As film and television move into new media, high quality web-based interactive and multiplatform storytelling is finally getting due recognition at Canada’s film and television awards. The Canadian Screen Awards (Geminis) recognized digital media in 2010, and the Leos followed in 2013.
This year, Vancouver’s own The True Heroines achieved national prominence at the Canadian Screen Awards with a nomination for Original Series-Digital Media Fiction, and won Best Web Series at the Leos. The True Heroines is a unique dramedy for the web with a feminist edge that combines a burlesque, science fiction, 1950’s style talkie with live cabaret shows, and an upcoming print comic.
After performing together in Vancouver’s popular cabarets, multi-talented Fiona Vroom, Jovanna Huguet, and Paula Giroday began to dream about finding a way to bridge the gap between film and cabaret.
“Small web series inspired us,” said Vroom. “The web has no barriers and we could create a smaller scale project.” At the time Vroom, Huguet, and Giroday looked to the Canadian series Sanctuary as a model. It began as an eight-series webisode, but was picked up by Syfy network and transformed into a TV series.
The True Heroines is a unique dramedy for the web with a feminist edge.
Friend and cabaret compatriot Joel Sturrock, a performer and choreographer, added his talents to the mix and together the four came up with the idea for The True Heroines.

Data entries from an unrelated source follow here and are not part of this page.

Calculated properties

kyanite (Al2O5Si) [P-1], neutral vacancy on the oxygen sublattice (V_O) (site 5 of 10), 32-atom host supercell, chemical potentials taken from the elemental phases; r2SCAN+rVV10 (remark: doubtful: it includes the strain energy of another functional's geometry); E_f 7.62 eV
MgO4Sn3 [I4mm], neutral magnesium on the tin site (Mg_Sn) (site 2 of 2), 32-atom host supercell, chemical potentials taken from the elemental phases; r2SCAN+rVV10 (remark: doubtful: it includes the strain energy of another functional's geometry); E_f -1.97 eV
CaF2 [Fm-3m], neutral F vacancy, 48-atom cell, F-rich; PBEsol; E_f 6.63 eV
AgMgY [P31m], neutral vacancy on the yttrium sublattice (V_Y), 27-atom host supercell, chemical potentials taken from the elemental phases; PBEsol; E_f 0.49 eV
GeHfO4 [I41/a], neutral vacancy on the oxygen sublattice (V_O), 24-atom host supercell, chemical potentials taken from the elemental phases; r2SCAN; E_f 4.43 eV
tetragonal WSi2 [I4/mmm], neutral W-on-Si antisite, under -1.2% of biaxial strain in the (001) plane, 27-atom cell, W-rich; PBEsol; E_f 3.59 eV
ordered Sn0.2Si0.8C [R3m], neutral vacancy on the carbon sublattice (V_C) (site 4 of 5), 40-atom host supercell, chemical potentials taken from the elemental phases; PW91 (remark: doubtful: it includes the strain energy of another functional's geometry); E_f 2.97 eV
Al6NP5 [P31m], neutral nitrogen interstitial (N_i), 36-atom host supercell, chemical potentials taken from the elemental phases; SevenNet-0+D3(BJ) (machine-learned potential); E_f 0.30 eV
CrMoS2Se2 [P3m1], neutral selenium on the sulfur site (Se_S) (next to 3 Cr), 24-atom host supercell, chemical potentials taken from the elemental phases; rev-vdW-DF2; E_f 0.40 eV
2H-MoSe2, neutral molybdenum interstitial (Mo_i), 24-atom supercell, Se-rich conditions; LAK (remark: doubtful: it includes the strain energy of another functional's geometry); E_f 5.64 eV
MoNbSe8W2 [Pmm2], neutral vacancy on the tungsten sublattice (V_W) (site 2 of 2), 24-atom host supercell, chemical potentials taken from the elemental phases; MACE-MPA-0 (machine-learned potential) (remark: doubtful: it includes the strain energy of another functional's geometry); E_f 2.81 eV
NbSSe3W [P3m1], neutral vacancy on the selenium sublattice (V_Se) (site 2 of 3), 24-atom host supercell, chemical potentials taken from the elemental phases; rev-vdW-DF2; E_f 3.39 eV
TiRuIr2O8 [Pmmm], neutral Ru-on-Ir antisite (site 1 of 2), 24-atom cell, from the pure elements; PET-OMat-S (machine-learned potential); E_f -0.81 eV
Al8Cu3Pt [C222], neutral vacancy on the copper sublattice (V_Cu) (site 2 of 3), 36-atom host supercell, chemical potentials taken from the elemental phases; PBEsol; E_f 1.10 eV
CuLaO4Sr [I4mm], neutral vacancy on the lanthanum sublattice (V_La), 35-atom host supercell, chemical potentials taken from the elemental phases; r2SCAN+D4 (remark: doubtful: it includes the strain energy of another functional's geometry); E_f 11.05 eV
Hg6Se5Te [P3m1], neutral Hg vacancy (site 5 of 6), 36-atom cell, from the pure elements; PBE; E_f 2.00 eV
Computed values

Ag<sub>2</sub>SiSe<sub>3</sub> (Cc, monoclinic)
functional: r²SCAN+rVV10 and r²SCAN
remark: signs depend on the cell's orientation
d11 coefficient: -0.6 pC/N
d12 coefficient: 1.0 pC/N
d13 coefficient: 2.1 pC/N
d15 coefficient: -6.7 pC/N
d24 coefficient: -4.6 pC/N
d26 coefficient: 2.5 pC/N

Ir<sub>3</sub>Ba<sub>2</sub>O<sub>8</sub> (C2/m, monoclinic)
functional: DFT-r2SCAN
energy above the convex hull: 42 meV per atom
cohesive energy: 5.29 eV/atom
mass density: 8.27 g/cc
spin-orbit-corrected formation energy per atom: -1.606 eV/atom

Sr3MnN3 (P63/m)
functional: DFT-r2SCAN
square root of the c-axis mean-square displacement (MSD) of Sr at 298 K: 0.084 Å
rms thermal displacement of Sr atoms normal to the c axis at 298 K: 0.095 Å
square root of the c-axis mean-square displacement (MSD) of Mn at 298 K: 0.077 Å
rms thermal displacement of Mn atoms normal to the c axis at 298 K: 0.077 Å
square root of the c-axis mean-square displacement (MSD) of N at 298 K: 0.098 Å
rms thermal displacement of N atoms normal to the c axis at 298 K: 0.096 Å

rutile lead dioxide, electrons
functional: r²SCAN + spin-orbit coupling
remark: The undoped crystal's own electrons and holes change the coefficient by 10 μV/K or more up to 10²⁰ per cm³ at 300 K, up to 10²⁰ at 600 K and up to 10²⁰ at 900 K, and the second set's often at heavier doping and lower temperature too. Those values hang on the overlap, and on giving electrons and holes the same relaxation time. r2SCAN can close a real gap
peak τ-scaled power factor σS²/τ at 300 K: 3.1 ×10¹⁰ W/(m K² s)
peak τ-scaled power factor σS²/τ at 600 K: 2.9 ×10¹⁰ W/(m K² s)
peak τ-scaled power factor σS²/τ at 900 K: 5.5 ×10¹⁰ W/(m K² s)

Calculated properties

Formula  Symmetry  System  Functional  Result
ScAsSe3  #160  -  HSE06 hybrid DFT  calculated E_gap 1.4 eV
Lu2Si2O7  C2/m  (110) surface  r2SCAN meta-GGA  E_vac − E_VBM 6.8 eV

crystal & space group & case & method & remark & electron effective mass [m0] \\
\hline
MgPb6S7 & C2/m, monoclinic & - & GGA-PBEsol & - & 0.19 \\
Pb2SnSTe2 & P-3m1, trigonal & - & SG4 & doubtful: the gap is so narrow that the bands may be inverted & 0.12 \\
In3GaTeSe3 & Pm & sheet, 2 layers & DFT-LDA & - & 0.14 \\
MgMn2O8 & P-3m1, trigonal & 2D form, 3 ML & LDA+U & doubtful & 3.63 \\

DFT results

crystal, space group, theory, remark, energy of mixing from LaTa2Ir2 and LaNb2Ir2 in the I4/mmm structure [meV/atom]
La2Ta3NbIr4, C222, SCAN, doubtful: it includes the strain energy of another functional's geometry, 0.420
1. cubic RuCuP (F-43m, #216): HSEsol theoretical electronic band gap 0.00 eV
2. tetragonal ordered Mg0.25Cd0.25Zn0.5S (P-42m, #111), constrained to the MgCdZn2Se4 lattice: HISS theoretical electronic band gap 3.08 eV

* Li3LuBi2 (#164): r2SCAN meta-GGA formation energy per atom -0.7 eV atom⁻¹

{"formula": "Ga3Pd2RuMg3", "sg": "P-62m, hexagonal", "xc": "r²SCAN", "states at the Fermi level per eV per atom of its element (Ru 4d)": 0.39, "states at the Fermi level per eV per atom of its element (Pd 4d)": 0.15, "states at the Fermi level per eV per atom of its element (Ga 4s)": 0.059, "states at the Fermi level per eV per atom of its element (Ga 4p)": 0.45}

Calculated properties

r2SCAN+rVV10 gives Cs2SrH4 (space group I4/mmm) a theoretical E_gap of 3.19 eV. HSE06 gives Sr2Ca3Sb4 (space group P21/c) a theoretical E_gap of 0.54 eV. r2SCAN gives Mn6NiPt (space group P4/mmm) a theoretical E_gap of 0.00 eV. HSE06 gives VMoO5 (space group Cm) a theoretical E_gap of 2.35 eV. As measured, VMoO5 (P4/n) has a band gap of 1.6 eV (photoacoustic spectroscopy). HSE06 predicts that C14H16N2S (space group P-1) has a theoretical E_gap of 4.04 eV. r2SCAN gives Pr2Zn5Sn (space group Cmcm) (remark: 4f levels left out) a theoretical E_gap of 0.00 eV. HSE06 predicts that TlCrP2O7 (space group P2_1/c) has a theoretical E_gap of 4.86 eV. HSE06 gives K2LiIrCl6 (space group P-3m1) a theoretical E_gap of 3.42 eV. HSE06 predicts that Pu3Br7F (space group Cm) has a theoretical E_gap of 0.18 eV. HSE06 gives Sr3O2(PO4) (space group Cmc2_1) a theoretical E_gap of 2.52 eV. HSE06 gives CsZnPdF6 (space group Imma) a theoretical E_gap of 2.65 eV. HSE06 gives CrP4O12 (space group P-1) a theoretical E_gap of 1.42 eV. HSE06 gives BaTeO3 (space group Pnma) a theoretical E_gap of 4.41 eV. Experimentally, BaTeO3 (P21/m) has a band gap of 3.7 eV (powder, diffuse reflectance). HSE06 predicts that Na4Au2SbP (space group Amm2) has a theoretical E_gap of 0.73 eV. HSE06 gives C12H12CoN10O2 (space group Aea2) a theoretical E_gap of 3.87 eV. HSE06 predicts that Cs3K2TlF6 (space group C2/m) has a theoretical E_gap of 5.31 eV.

* CoCO₃ [Pnma], absolute temperature 600 K: r²SCAN+U median phonon mean free path for heat conduction 8.2 nm, median group velocity of heat-carrying phonons 3.3 km s⁻¹, median phonon lifetime (heat-carrying modes) 2.0 ps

According to r2SCAN+rVV10//rev-vdW-DF2, SiH4(a) + Cl(a) → SiH3(a) + HCl(a) on CoSi2(111) (Si-terminated) (remark: the same calculation in rev-vdW-DF2 missed its lab check; an adsorbed state has a lower form, perhaps behind a barrier; only an estimate, as no saddle converged) has an activation energy relative to the separately adsorbed reactants of 0.50 eV.
At the ωB97X-D3(BJ) level, the transition state of the gas-phase reaction Al(CH3CH(CH3)O)(CH3)2 + SiCl(OSiH3)3 → Al(CH3)2Cl + Si(OSiH3)3(OCH(CH3)2) (singlet path; second reactant: a molecular model of a chloride; surface modeled: silica) shows a magnitude of the imaginary vibrational frequency of 102 1/cm and an overall charge on the first reactant's atoms by Hirshfeld (stockholder) partitioning of -0.07 e.
According to ωB97M-V//ωB97X-D3(BJ), the dissociation of an isolated SnClI molecule into SnI and Cl⁻ upon capture of a free electron (remark: not checked against measurements) has a reaction threshold energy from thermochemistry at 0 K of 0.22 eV.
According to ωB97X-D3(BJ), gaseous RuF(CO)2⁺ (singlet, cation of: dicarbonylfluororuthenium) (remark: a ground state's spin is unsure) has an E_ZPE of 0.528 eV, a lowest harmonic vibrational frequency of 108 1/cm and a highest ν_harm of 2289 1/cm.
At the r2SCAN+rVV10 level, pseudomorphic Ru/Ir(111) (3 ML) shows a WF of 5.08 eV, a shortest interfacial bond length to substrate Ir of 2.68 Å, a net atomic charge from Bader analysis, per first-layer atom of 0.11 e, an absolute Hirshfeld spin moment per atom of the top layer of 0.00 μ_B and a top-layer d-band center, εd − EF of -1.57 eV.
According to rev-vdW-DF2//r2SCAN+rVV10, the reaction O-H* + SiH(NMe2)3 → O-SiH(NMe2)2* + HNMe2 (SiH(NMe2)3 = tris(dimethylamino)silane) on methylated amorphous SiO2 with 2.8 Si-CH3/nm² and 1.4 OH/nm² (model of SiOCH) (lateral cell area: 1.45 nm²) (remark: not checked against measurements; one patch of a glass that a learned potential made; the slab may have a lower form) has a reaction energy from the separated reactants to the separated products of -0.94 eV.
According to r2SCAN+rVV10, the reaction Si-O + H2 → Si-H + H-O of one molecule with one Si-O bond in amorphous silicon oxycarbide with 9% C and no H (modelled as Si42C10O64) (at one 1.61 Å bond picked as typical, with the attacked Si bonded to 4 O, and the leaving O to 2 Si at an angle of 121° to the bond, with the molecule beside it, before it reacts) (remark: the glass is a bond-switching model) has a net atomic charge on the attacked Si (Bader) of 3.25 e, a QTAIM charge of the leaving O atom of -1.62 e, a QTAIM charge of the molecule's attacking H atom of 0.01 e and a partial charge (Bader) on the transferred H of 0.00 e.
At the r2SCAN+rVV10 level, the reaction Si-OH + H2O → Si-OH + H2O of one molecule with one Si-OH bond in amorphous SiO2 with one OH group to six Si (modelled as Si36O75H6) (at one 1.61 Å bond picked for a low transition state, with the attacked Si bonded to 4 O, and the leaving O to 1 H and 1 Si at an angle of 120° to the bond) (remark: the glass is a bond-switching model; an exchange, so it measures only a rearrangement of the glass) shows a ΔE_ZPE for the reaction of the free gas with the empty glass, with the by-product removed to the gas phase of 0.00 eV.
DFT results

compound	space group	system	method	remark	result	lab value
cubic ReO3	-	-	PET-OMAD-S (machine-learned potential)	without LO-TO splitting	highest-frequency Γ mode without LO–TO splitting 710 cm-1	-
monoclinic HfTl2Cl2Br4	#12	-	r²SCAN	doubtful	reciprocal of the direction-averaged inverse hole effective mass 1.020 m_e	-
monoclinic NiPdAg3	#10	at p = 8 GPa	PBEsol	without LO-TO splitting	highest-frequency Γ mode without LO–TO splitting 265 cm-1	-
hexagonal InMn	#191	uniaxial [11-20] strain of -1%	PBEsol	-	computed bandgap energy 0.00 eV	-
In3Ga2Al2As7	R3m	-	BLYP	doubtful: the gap is so narrow that the bands may be crossed or inverted	computed bandgap energy 0.08 eV	-
LaIn2O4I	P4/mmm	-	AM05	doubtful: the cell is unstable against strain in DFT	second-order elastic constant C11 163.2 GPa; second-order elastic constant C12 74.70 GPa; second-order elastic constant C13 20.17 GPa; second-order elastic constant C33 69.55 GPa; second-order elastic constant C44 -38.13 GPa	-
tetragonal Hg4SSeTe2	#121	uniaxial [110] strain of +1.2%	Stillinger-Weber (force field)	-	average volume per atom 30.1 A^3/atom	-
triclinic Ag4S3O3	#1	-	PBEsol	-	frequency of the lowest Γ-point optical mode (negative values denote imaginary frequencies) 73.90 cm-1	-
monoclinic SnAgBaNaTe2S2	#5	-	PET-OMAD-S (machine-learned potential)	doubtful: the cell and its end members may not have kept one structure	alloy formation enthalpy from the I-4 parent compounds NaBaAgSnS4 and NaBaAgSnTe4 17.51 meV atom⁻¹	-
trigonal AlYN2	#156	(10-10) in-plane biaxial strain of -1%	r²SCAN	-	unit-cell edge length c 5.427 Å; density 4.235 g/cc; average nearest-neighbor distance 1.969 Å; minimum first-shell coordination distance d_min of Y 2.143 Å; d_max from Y to its first coordination shell 2.333 Å; perpendicular strain ε_⊥ along the (10-10) normal 1.048 %	-
orthorhombic Ta2MgO6	#44	-	HSE06	-	average volume per atom 12.0 A^3/atom	Ta2MgO6 (P42/mnm): volume 11.38 Å³/atom (diffraction)
orthorhombic AuAgRuV	#47	-	PBEsol	-	average volume per atom 14.9 A^3/atom	-
Sn6Se2Te3S	C2	-	SevenNet-l3i5 (machine-learned potential)	without LO-TO splitting	highest-frequency Γ mode without LO–TO splitting 170 cm-1	-
monoclinic CuBaSbSe3	#11	-	HSEsol	-	computed bandgap energy 1.36 eV	-
cubic Zn3SnTe4	#215	-	BLYP	-	mean density of states in a window of roughly ±0.2 eV centred on E_F 0.209 states/eV per atom	-
BaSi2	P63/mmc	on the lattice of SrSi2	AM05	-	mean density of states in a window of roughly ±0.4 eV centred on E_F 0.339 states/eV per atom	-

Computed values

With r²SCAN with semicore states, we obtain for an In atom (bonded to 5 O at 2.01 to 2.28 Å) in a-InGaZnO4 (low density, 5.53 g/cc) (quenched, defect-free, sample ID 4) (remark: such values missed their lab check, which had only other elements; a learned potential made the glass) a quadrupole coupling constant C_Q of ¹¹⁵In of 362 MHz.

Computed values

compound; symmetry; method; remark; mixing enthalpy with respect to C2/m Ca₃V₂O₈ and C2/m Ca₃Nb₂O₈ [meV per atom]
Ca3NbVO8; Cm; vdW-DF-C09; doubtful: the cell and its end members may not have kept one structure; 13.69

Computed values

crystal; system; method; remark; thermochemical threshold at 0 K [eV]
the gas-phase ion-pair formation e⁻ + Si(allyl)Me3 → Si(allyl)Me2⁺ + CH3⁻ + e⁻; -; CCSD(T)//ωB97X-D3(BJ); not checked against measurements; 9.77
the gas-phase dissociative ionization e⁻ + SH(OEt) → SH + OEt⁺ (rearranged) + 2 e⁻; -; r2SCAN-D4//ωB97X-D3(BJ); not checked against measurements; 8.74
gas-phase EI fragmentation pathway PCl₄ + e⁻ → PCl₃ + Cl⁺ + 2e⁻; -; B2GP-PLYP-D3(BJ)//ωB97X-D3(BJ); not checked against measurements; 13.80
gas-phase dissociative attachment (e + WO₂(NH₂)₂ → NH₂⁻ + WO₂(NH₂)); -; PBE0-D3(BJ)//ωB97X-D3(BJ); not checked against measurements; 3.74
gas-phase dissociative ionization e⁻ + Zn(NHMe) → Zn + NHMe⁺ (rearranged) + 2 e⁻; -; PBE0-D3(BJ)//ωB97X-D3(BJ); not checked against measurements; 6.75
the gas-phase ion-pair formation e⁻ + Rh(MeCp)(cod) → Rh(MeCp)⁻ + cod⁺ + e⁻; cod: 1,5-cyclooctadiene; ωB97M-V//ωB97X-D3(BJ); "not checked against measurements; the double hybrid and the other functionals disagree"; 11.49
dissociation of an isolated MoOF₄ molecule into MoF₄ and O⁻ upon capture of a free electron; -; r2SCAN-D4//ωB97X-D3(BJ); not checked against measurements; 4.82
MoBr(CO)⁺ + CO + 2e⁻ channel in electron ionization of gas-phase MoBr(CO)₂; -; CCSD(T)//ωB97X-D3(BJ); "not checked against measurements; a ground state's spin is unsure"; 9.22
gas-phase dissociative electron attachment e⁻ + Mo(NtBu)2(NH2) → Mo(NtBu)2⁻ + NH2; -; r2SCAN-D4//ωB97X-D3(BJ); not checked against measurements; 2.69
gas-phase dissociative attachment (e + V(SiH₃)₃ → SiH₃⁻ + V(SiH₃)₂); -; CCSD(T)//ωB97X-D3(BJ); "not checked against measurements; some of this molecule's thresholds have a large triples correction"; 0.39
reaction GaH₃(C₂H₄)(g) + e⁻ → GaH₂(C₂H₄)⁺(g) + H⁻(g) + e⁻; -; B2GP-PLYP-D3(BJ)//ωB97X-D3(BJ); not checked against measurements; 8.91
the gas-phase dissociative electron attachment e⁻ + CF3COOH → CF3CO2 + H⁻; parent molecule: trifluoroacetic acid; PBE0-D3(BJ)//ωB97X-D3(BJ); not checked against measurements; 4.01
NO⁻ formation via Ir atom loss upon electron attachment to gas-phase Ir(NO); -; r2SCAN-D4//ωB97X-D3(BJ); "not checked against measurements; includes a large, rough spin-orbit shift"; 2.89
the gas-phase dissociative electron attachment e⁻ + MoCpCl2 → MoCl2⁻ + Cp; -; B2GP-PLYP-D3(BJ)//ωB97X-D3(BJ); not checked against measurements; 1.60
the gas-phase dissociative ionization e⁻ + n-C5H12 → CH3CHCH2CH2CH3 + H⁺ + 2 e⁻; parent molecule: pentane; B2GP-PLYP-D3(BJ)//ωB97X-D3(BJ); this method's mean absolute error is over its lab check's limit; 17.66
reaction IrF₂Cl₂(g) + e⁻ → IrF₂Cl⁺(g) + Cl⁻(g) + e⁻; -; ωB97M-V//ωB97X-D3(BJ); "not checked against measurements; a ground state's spin is unsure"; 9.33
Calculations on PtCo2 (100) (space group C2/m, No. 12) (11.6 Å thick film) with HSE06 hybrid DFT yield a calculated band gap of 0.00 eV.
Calculations on Ni4YP2 (001) (space group P4_2/mnm, No. 136) (3.6 Å thick film) with r2SCAN meta-GGA yield a N(E) within ~0.2 eV of EF of 0.854 states/eV per atom.
Calculations on Co on the Ni site (Co_Ni) (next to 3 Ge and 3 Si) in ordered PtNiGe1.25Si0.75 (space group Cm, No. 8) (sublattice concentration 1/8) with r2SCAN meta-GGA yield a length of lattice vector a of 10.85 Å, a lattice constant b of 7.098 Å, a unit-cell edge length c of 5.981 Å, a mean distance between the dopant and its 6 nearest neighbours of 2.359 Å and a change in cell volume per atom of -0.396 %.
With PET-OMAD-S (machine-learned potential), we obtain for CuBSSe (space group Cc, No. 9) (remark: without LO-TO splitting) a maximum zone-center phonon frequency (no LO-TO splitting) of 629 cm-1.
Calculations on BiPd2 (010) (space group Cmc2_1, No. 36) (18.2 Å thick film) with r2SCAN meta-GGA yield a mean NN distance of 2.759 Å, a height difference between the highest and lowest nuclei in the film of 16.35 Å and a minimum nearest-neighbour distance of 2.714 Å.
Calculations on the (100) surface of ScGeTe (space group P4/nmm) (9.6 Å film) with r2SCAN meta-GGA yield a work function φ of 4.57 eV.
With r2SCAN meta-GGA, we obtain for ordered Cs0.5Rb0.5CO (space group Cmcm, No. 63) an atomic volume of 20.1 Å³/atom.
With GGA-PBEsol, we obtain for a neutral Ni-on-La antisite in La2Ni4AgSi3 (space group P-4m2) (30-atom cell) a N(E) within ~0.4 eV of EF of 0.606 states/eV per atom.
Calculations on CuAu3 (110) (space group Pmmm, No. 47) (8.1 Å thick film) with MS-PBEl yield a work function φ of 4.93 eV.
With DFT-LDA, we obtain for Si2SSe3 (space group Cm) (remark: doubtful: it includes the strain energy of another functional's geometry) a ΔHf of -0.44 eV/atom.
With r2SCAN+D3(BJ), we obtain for VHfS2Te2 (space group P2/m, No. 10) a length of lattice vector a of 6.276 Å, a lattice constant b of 3.569 Å and a unit-cell edge length c of 6.480 Å.
With r2SCAN meta-GGA, we obtain for the (100) surface of AlTiTaO6 (space group P42nm) (4.6 Å film) a surface energy σ of 1.17 J m-2.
1. Zr6PtPd (Pm-3), Hf substituting for Zr, 1 in 24: r2SCAN+SOC (remark: doubtful: it includes the strain energy of another functional's geometry) substitution energy 0.05 eV
2. VAs<sub>4</sub> (C2/c): SevenNet-0 (machine-learned potential) incompressibility 73 GPa
3. InScS<sub>3</sub> (Cmc2<sub>1</sub>): rVV10 (remark: doubtful) effective mass of electrons 1.35 m0
4. CrRh3, (100) film, about 8 Å thick, with V for the outermost Cr: PBEsol workfunction 4.94 eV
Simulation summary

[r2SCAN+rVV10] cubic V7Rh (Im-3m, no. 229), Pt replacing Rh, 1 in 4: substitution energy E_sub = -0.5 eV
[DFT (LDA)] orthorhombic PdCuSn4 (Fmmm, no. 69), Ag replacing Cu, 1 in 4 (remark: doubtful: it includes the strain energy of another functional's geometry): substitution energy E_sub = -0.3 eV
[DFT-r2SCAN] β1-Cu3Al, Co replacing Al, 1 in 8 (remark: doubtful): substitution energy E_sub = 1.3 eV
[DFT-r2SCAN] tetragonal Nb2Pd9In (P4/mmm, no. 123), Cd replacing Pd (site 4 of 4), 1 in 18: substitution energy E_sub = 1.3 eV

There’s nothing like The True Heroines out there; as Huguet said, in the British Columbia film and television industry, “when they see a good idea they jump on it. Everyone we approached said yes. So, I guess, we must have had a good idea.” It was not long before The True Heroines found their director, Michelle Ouellet, and their writer, Nicholas Carella.
The story follows three housewives with superpowers who lead double lives in small-town Paradise Hill. They are products of a wartime research project, run by The Corporation, to develop super soldiers, otherwise known as Humans with Special Abilities (H.S.A.’s). The three were cabaret dancers in the military entertainment services during World War II. The time is now 1951, and The Corporation is hunting down the H.S.A.’s to hide evidence of their experiments. Hiding their superpowers from their husbands, the true heroines make sure they have “dinner on the table by six” as they try to discover what happened to them and stop The Corporation.
The talented team founded the production company, The True Heroines Entertainment, in 2010 and independently funded two pilot webisodes through live cabaret shows. They then spent two more years fundraising to finish the remaining three episodes in the first season. “It feels surreal. I’m so proud of us,” said Giroday. “We worked with such amazing talent, and our team really pulled together. It feels like we did the right thing.”
On top of gaining critical recognition, The True Heroines recently attracted interest from an executive at Bell Media, and Ouellet and Carella managed to pitch to the Space Network while at the Canadian Screen Awards.
The True Heroines are feeling good about the future, said Giroday: “We’ve had the opportunity to be in front of the right eyes, so we will have to see.”